Ralph Moore told me some years ago he'd not continued breeding with Baby Faurax becaue it yielded colors other than the violet he sought. He chose Violette, the multiflora rambler. I wondered what self seedlings of Baby Faurax may look like, so I raised a group of them. "Purple Poly Seedling" came out of this population.
Julia Cooper, of San Diego, has two daughters. The younger, Kathleen, had a rose named for her, the Hybrid Musk, Kathleen. Her older daughter, Lauren, wanted a rose named for her as it wasn't suitable that the "dreaded little sister" had one named for her. Julia is a member of the HOM, Hooked on Mauve, group, so I suggested she try Purple Poly Seedling to see how she liked it and if Lauren liked it. They both did, as do I, and since Lauren is also my middle name, I offered it to her for her daughter's name.

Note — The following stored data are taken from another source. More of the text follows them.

Surrogate-model predictions

{"compound": "monoclinic hafnium oxide", "space_group": "P2₁/c", "system": "complex formed by a vanadium interstitial defect and a P-on-Hf substitution", "method": "surrogate HSE06", "pairing energy for P_Hf⁻ + vanadiumᵢ⁺ -> (P_Hf–vanadiumᵢ)⁰ (energy released on pairing) [eV]": 2.12}
{"compound": "monoclinic ZrO2", "system": "nearest-neighbour configuration of Sr substituting for Zr and one Fe atom in place of a host Zr atom", "method": "ML-estimated HSE06", "binding energy (attraction positive) for Fe_Zr(+1) + Sr_Zr(0) → Fe_Zr–Sr_Zr(+1) [eV]": 0.65}
{"compound": "SiC", "space_group": "F-43m", "system": "Sc(i) in charge state +3, 3C", "method": "ML-HSE06", "hopping barrier for long-range diffusion [eV]": 2.97}
{"compound": "wurtzite ZnO", "system": "Ag_Zn substitution paired with C in place of one Zn atom", "method": "estimated HSE06", "binding energy with the Fermi level at the conduction band's bottom [eV]": 1.01}
{"compound": "wurtzite AlN", "space_group": "P63mc", "system": "Ta at a site normally held by Al paired with substitutional Sn on the Al site at nearest-neighbour distance", "method": "estimated HSE06", "binding energy (positive if they attract) (Fermi level at the valence band's top) [eV]": -1.05}
{"compound": "bixbyite In2O3", "system": "nearest-neighbor pair of a W atom occupying an In site and a Br atom occupying an O site", "method": "ML-predicted HSE06", "remark": "shallow levels aren't counted", "transition level above valence band (+3/+2) [eV]": 2.3}
{"compound": "anatase TiO2", "system": "F_i defect paired with the Ta-on-Ti substitution at nearest-neighbour distance", "method": "ML-predicted HSE06", "remark": "shallow levels aren't counted", "position of the +2/+1 level above the VBM [eV]": 0.7}
{"compound": "α-Al2O3", "system": "nearest-neighbour configuration of a single B atom replacing Al and interstitial H", "method": "ML-estimated HSE06", "remark": "shallow levels aren't counted", "ε(+2/+1) measured down from the conduction band edge [eV]": 7.92}
{"compound": "zircon (ZrSiO4)", "system": "complex of Cu in place of one Zr atom and Lu in place of one Zr atom", "method": "ML-estimated HSE06", "remark": "shallow levels aren't counted", "-3/-4 transition level relative to the CBM (downward) [eV]": 2.64}
{"compound": "HfZrO4", "space_group": "Pc", "system": "nearest-neighbor pair of interstitial carbon and indium in place of one hafnium atom, an ordered alloy", "method": "surrogate HSE06", "remark": "shallow levels aren't counted", "CBM-referenced depth of ε(-3/-4) [eV]": 0.09}
{"compound": "Y3Al5O12", "space_group": "Ia-3d, No. 230", "system": "migration of the vanadium interstitial, garnet, 3+ charge state", "method": "estimated r2SCAN", "migration barrier [eV]": 1.14}
{"compound": "CuAu-I ordered InGaAs2", "space_group": "P-4m2", "system": "complex of rhenium substituting for indium and a missing gallium atom, an ordered alloy", "method": "surrogate HSE06", "remark": "shallow levels aren't counted", "E(0/-1) − E_VBM [eV]": 0.13}
{"compound": "BN", "space_group": "F-43m", "system": "Ca_B-Mg_B complex", "method": "ML-estimated HSE06", "remark": "shallow levels aren't counted", "ε(+2/+1) referenced to the valence band edge [eV]": 0.02}
{"compound": "La2O3", "space_group": "P-3m1", "system": "interstitial Si diffusion, hexagonal, charge -2", "method": "ML-predicted HSE06", "hopping barrier for long-range diffusion [eV]": 1.27}
{"compound": "rhombohedral perovskite LaAlO3", "system": "sodium atom occupying an aluminum site paired with an oxygen vacancy", "method": "ML-predicted HSE06", "energy gain upon Na_Al(-2) + v_O(0) → Na_Al–v_O(-2) [eV]": 0.37}
{"compound": "rutile SnO2", "system": "N on O's site next to interstitial H", "method": "ML-estimated HSE06", "E_B (neutral) [eV]": 1.92}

Baby Faurax is a stumpy polyantha. The flowers are gorgeous violet, but the plant is not graceful. Lauren continues this sought after coloring, but the flowers are held in more open, graceful clusters, more widely spaced. The plant has thinner wood than Baby Faurax, more like Mr. Bluebird, only with more dense clusters, more open flowers.
2013 amendment: Lauren is now enjoying its second year in the open ground in full sun. The plant is generally about three by four feet with a new flowering shoot right through the center which is breaking into buds at about four feet in height. No spotting, no mildew, no chlorosis in my no spray garden of mildew and chlorosis. A very satisfying rose in every respect!
2014: Lauren has her feet under her and is showing it! There is one, five foot tall spike with clusters of blooms along it with two new "Jack and the Beanstalk" shoots pushing up through the canopy. This rose does NOT stop flowering here!